The free market of real estate sales takes no prisoners:
Ten years after the housing collapse during the Great Recession, a new and different housing crisis has emerged. Back then, people were losing their homes as home values crashed and homeowners went underwater. Today, home values have rebounded, but people who want to buy a new home are often priced out of the market. There are too few homes and too many potential buyers.
This isn't just a problem in San Francisco or New York, where home prices and rents have gone sky-high. It is also a problem in midsized, fast-growing cities farther inland, like Des Moines, Iowa; Durham, N.C.; and Boise, Idaho. In Boise, an analysis by the U.S. Department of Housing and Urban Development showed there is a demand for more than 10 times the number of homes being built right now.
Quick NIMBY anecdote: My town government is having a tense struggle (with me right in the middle) with some neighborhoods over new construction projects, and one big takeaway is: They definitely don't want anything resembling "affordable housing." No apartment buildings, no modest townhomes (less than $200,000). Of course, many of these folks would prefer to see nothing at all built there, but if it's happening, they want to make sure no poor people, or even lower middle class, move in next door. Here's more about the problem, and the conundrum of not having nearly enough homes for the people who need them:
We asked our audience to weigh in on their own searches for affordable homes. We heard from hundreds of people across the country who attested to hard times finding a house and prices that were rarely affordable. They wrote about being priced out of urban areas, and out of the neighborhoods in which they wanted to buy. Bidding wars were lost for homes in Michigan, Seattle and North Carolina.
One answer lies in the immediate aftermath of the Great Recession, when home building ground to a virtual halt. The rebound has been slow and painful. Single-family home construction is now at its lowest rate in four decades. Housing experts tick through a list of reasons for the slow pace: There's tougher zoning, there's not enough undeveloped land, lumber is expensive ... and one of the biggest problems, a labor shortage.
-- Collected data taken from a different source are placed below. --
Compound & Space group & Theory & Distance to the next valence band of its spin [eV] \\
\hline
triclinic IrY6Br10 & P-1 & ML-r²SCAN+rVV10 & 0.17 \\
monoclinic CoPrGe2O7 & P21/c & ML-r²SCAN+U & 0.00 \\
TlCoYCl6 & C2 & ML-r²SCAN+U+rVV10 & 0.08 \\
rhombohedral CrCoFe2O6 & R3 & ML-r²SCAN+U & 0.03 \\
trigonal RhCeBr6 & P-31m & ML-r²SCAN+U+rVV10 & 0.02 \\
triclinic Ti5Cr4GeO18 & P-1 & ML-r²SCAN+U & 0.04 \\
monoclinic WNiMg2O6 & C2/m & ML-r²SCAN+U & 0.09 \\
trigonal OsCoNiO6 & P312 & ML-r²SCAN+U & 0.13 \\
orthorhombic PdCrSr4O8 & Cmmm & ML-r²SCAN+U & 0.04 \\
orthorhombic CuBiCa2O5 & Cmc21 & ML-r²SCAN & 0.00 \\
orthorhombic BCrSe3 & Cmc21 & ML-r²SCAN+rVV10 & 0.04 \\
monoclinic RhOsRb3KO8 & C2/c & ML-r²SCAN & 0.01 \\
monoclinic NpCu2K3O6 & C2/m & ML-r²SCAN & 0.15 \\
orthorhombic FeNa2P2O7 & Cmce & ML-r²SCAN+U & 0.02 \\
triclinic NiCu4Si2S7 & P1 & ML-r²SCAN & 0.06 \\
rhombohedral Ce3LaCs4S8 & R-3m & ML-r²SCAN+rVV10 & 0.00 \\
monoclinic Cu6CrV2Rb8O20 & P2/c & ML-r²SCAN+U & 0.00 \\
Ce3BaInS7 & Pnnm & ML-r²SCAN & 0.00 \\
CdFe2Mo2O10 & P21/c & ML-r²SCAN+U & 0.00 \\
rhombohedral ZrSc2MnO6 & R3 & ML-r²SCAN & 0.00 \\
monoclinic CoNaKO3 & C2/c & ML-r²SCAN+U & 0.05 \\
PbInVCl6 & P312 & ML-r²SCAN+U+rVV10 & 0.22 \\
monoclinic RuMnNiSrO6 & Pc & ML-r²SCAN+U & 0.01 \\
TaNbV2CdHgO12 & P-1 & ML-r²SCAN & 0.03 \\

Estimates, from a fitted model

Columns: ML-estimated bulk modulus [GPa]; ML-estimated formation enthalpy [eV/atom]
Rb<sub>4</sub>Pd<sub>2</sub>PbBr<sub>14</sub> is 14.7 -1.11
RbBeNi<sub>2</sub>F<sub>7</sub> is 51 -2.74
Ba<sub>19</sub>Al<sub>9</sub>N<sub>9</sub> is 30.7 -0.58
Li<sub>2</sub>Mg(TiO<sub>3</sub>)<sub>2</sub> is 112 -3.04
Sr<sub>2</sub>Zr<sub>4</sub>TeO<sub>13</sub> is 146 -3.23
Sr0.51Ba0.49F2 is 60 -4.20
Ca<sub>2</sub>NCl is 66 -1.81
Si<sub>4</sub>As<sub>3</sub> is 54 -0.11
Estimates, from a fitted model

# ML-estimated energy gap [eV]; ML-estimated ΔH_f [eV/at.]; ML-estimated hardness [gigapascals]
Sb1.95As0.05S3: 1.71 -0.28 0.8
Ag2SnTe3: 0.23 -0.15 1.1
K2GeSe2.4S0.6: 2.34 -1.0 1.1
LiIn0.9Mn0.1I4O12: 3.54 -0.74 2.8
Cs2Sn4S9: 2.38 -0.79 1.3
Al2Tl8Cr3S3O13: 1.87 -1.6 2.7
Ge3H11InN6P2: 3.16 -0.12 3.0
Ba0.75Sr0.25Ru2O6: 0.30 -1.6 5.2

Hint: SbTe0.1Se0.9Br has an ML-estimated energy gap of 1.63 eV.
Hint: MgRuF$_6$ has an ML-estimated energy gap of 1.19 eV.
Hint: Nd(NaO)$_3$ has an ML-estimated energy gap of 5.60 eV.
Hint: Cs$_4$Zr$_3$Te$_9$ has an ML-estimated energy gap of 0.81 eV.
Hint: Cs1.96Rb0.04NaYI6 has an ML-estimated energy gap of 3.76 eV.
Hint: NaInP$_4$O$_{12}$ has an ML-estimated energy gap of 6.28 eV.
Hint: SrCoTeO (Cmcm, #63) has an ML-estimated energy gap of 1.43 eV.
Hint: BaPr$_2$Zn$_{0.01}$Ni$_{0.99}$O$_5$ has an ML-estimated energy gap of 2.07 eV.
Hint: Cu$_3$Mo$_3$Ga$_2$AuSe$_8$ has an ML-estimated energy gap of 1.05 eV.
Hint: Dy$_{0.5}$O$_3$Tb$_{1.5}$ has an ML-estimated energy gap of 4.87 eV.
Hint: CeCl0.9Br0.1O has an ML-estimated energy gap of 3.07 eV.
Hint: RbSbSeO has an ML-estimated energy gap of 2.30 eV.
Hint: Sr$_{0.15}$Ba$_{1.85}$Zn$_{0.2}$B$_2$S$_{5.2}$ has an ML-estimated energy gap of 3.39 eV.
Hint: KPH$_2$O$_{3.8}$S$_{0.2}$ has an ML-estimated energy gap of 6.34 eV.
Hint: Eu2Ga0.9In0.1Te4 has an ML-estimated energy gap of 1.10 eV.
Hint: GaH$_9$Br$_3$N$_3$ has an ML-estimated energy gap of 4.93 eV.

Cu₂Se₄W in P4̄2m by ML-hybrid DFT (HSE06) -> refr. index 2.49
CoO₄V in C2/c by ML-DFT (r2SCAN) -> refr. index 2.60
Al₄Bi₂O₂₇Rb₆Si₆ in Imma by ML-DFT (r2SCAN) -> refr. index 1.652
CaPo₆SrTi₂ in Pmn2₁ by ML-r²SCANh, of the electrons alone, at long wavelengths -> refr. index 3.73
Ac₄CaO₁₅Ti₄ in P3̄c1 by ML-PBEsol, of the electrons alone, at long wavelengths -> refr. index 2.45
AuFe₃In₂KO₁₀Zn₃ in C2/c by ML-DFT (r2SCAN) -> refr. index 2.32
LaO₄Ta in I4₁/a by ML-DFT (r2SCAN) -> refr. index 2.02
Ba₃CuO₉Ta₂ in C2/m by ML-hybrid DFT (HSE06) -> refr. index 2.07
InMg₂N₄P in Pc by ML-hybrid DFT (HSE06) -> refr. index 2.10
B₆Mg₄O₁₃ in I4̄3m by ML-r²SCAN, of the electrons alone, at long wavelengths -> refr. index 1.640
CdMgF4 in I41/a by ML-hybrid DFT (HSE06) -> refr. index 1.493
Cs3KCo2Ge2S8 in P-1 by ML-hybrid DFT (HSE06) -> refr. index 1.98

As for the lumber and the labor, you can thank Donald Trump for making those two exponentially worse, with his tariffs on Canadian lumber and his vicious crackdown on undocumented workers. He's never been one to see the "bigger picture," but somebody needs to stick this picture in his face until he gets the message:
Builders can't finish homes fast enough to keep up with demand. All of this means prices for existing homes on the market are going only one direction — up, sometimes stranding people in their current homes even if they desperately want to move.
In Beaverton, Ore., Manish Gooneratne feels stuck in his home.
"We bought in May 2017 when home prices in our area had reached levels compared to 2007," he said. "As of one year ago, our home is estimated to have appreciated in value by $10,000 to $12,000. This is great, but since we barely squeezed back into the market, we doubt we'd be able to get back in even if we sold with a profit."
I know many of my environmentalist friends either couldn't care less about "slow" construction problems, or might even be pleased by it. But you can't snap your fingers and get rid of the population growth, nor can you focus exclusively on some future utopian post-Capitalist society while people of today can't put a roof over their heads. Current problems need both long-term planning *and* current solutions, and affordable housing is not going to fix itself.